Credit: Webb Chappell -
Language consultant David White reviews lines in the Nipmuc language with Marcos Akiaten, who plays the Wampanoag leader Massasoit. White consulted with the producers when they were writing the script and later translated lines into Nipmuc for Akiaten and the other actors.
Credit: Webb Chappell -
Director Chris Eyre directs a dramatic recreation of the first Thanksgiving at Pioneer Village in Salem, MA. In the historical record, there are only two sentences written about the first Thanksgiving, so the producers relied on the guidance of colonial historians to create a feast that included foods the Pilgrims would have eaten in 1621.
Credit: Webb Chappell -
Annawon Weeden (King Philip) and Mark Cartier (John Easton) rehearse their lines for a key scene.
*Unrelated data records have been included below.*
Relaxed structures from a DFT study of these cases:
- HfCl4 adsorbed on a full inhibitor layer of HCOOH (bound by HCOOH + NH2* → CHO2* + NH3; 4.3 per nm²) on amorphous Si3N4 with 4.3 NH2 and 4.3 NH per nm²
- the reaction N-H* + HfCl4 → N-HfCl3* + HCl at a full inhibitor layer of HCOOH (bound by HCOOH + NH2* → CHO2* + NH3; 4.3 per nm²) on amorphous Si3N4 with 4.3 NH2 and 4.3 NH per nm²
- the reaction [CHO2]* + HfCl4 → Cl* + [CHO2]HfCl3 at a full inhibitor layer of HCOOH (bound by HCOOH + NH2* → CHO2* + NH3; 4.3 per nm²) on amorphous Si3N4 with 4.3 NH2 and 4.3 NH per nm²
- HfCl4 adsorbed on a full inhibitor layer of HCOOH (bound by HCOOH + NH2* → CHO2* + NH3; 4.3 per nm²), less one molecule per cell, on amorphous Si3N4 with 4.3 NH2 and 4.3 NH per nm²
- the reaction [CHO2]* + HfCl4 → Cl* + [CHO2]HfCl3 at a full inhibitor layer of HCOOH (bound by HCOOH + NH2* → CHO2* + NH3; 4.3 per nm²), less one molecule per cell, on amorphous Si3N4 with 4.3 NH2 and 4.3 NH per nm²
- the reaction N-H* + HfCl4 → N-HfCl3* + HCl at a full inhibitor layer of HCOOH (bound by HCOOH + NH2* → CHO2* + NH3; 4.3 per nm²), less one molecule per cell, on amorphous Si3N4 with 4.3 NH2 and 4.3 NH per nm²

They can include metastable forms and reference structures, such as a clean host or a free molecule. Learned potentials proposed many of the starting structures, and made any amorphous part.

A slab (C4ClH22N41O8Si31), relaxed in r2SCAN+rVV10 with the first 39 atoms held:
107
Lattice="10.7284 0 0 0.5929 10.8538 0 0 0 25" pbc="T T F"
H 2.188 4.547 6
H 5.754 2.33 6.18
H 10.494 4.261 6.169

Dialogue for this scene comes from “A Relation Of The Indian War,” John Easton’s 1675 account of a meeting with King Philip.
Credit: Webb Chappell -
Native reenactors paddling a traditional dugout canoe on a bend of the North River in Marshfield, MA. Many people associate Native people with birchbark canoes, but the Wampanoag used fire to hollow out massive tree trunks to build their canoes.
Credit: Webb Chappell -
Annawon Weeden, who portrays King Philip, in a traditional dugout canoe on the North River in Marshfield, MA. Weeden, a member of the Mashpee Wampanoag tribe, is an educator in his community and is a traditional singer and dancer.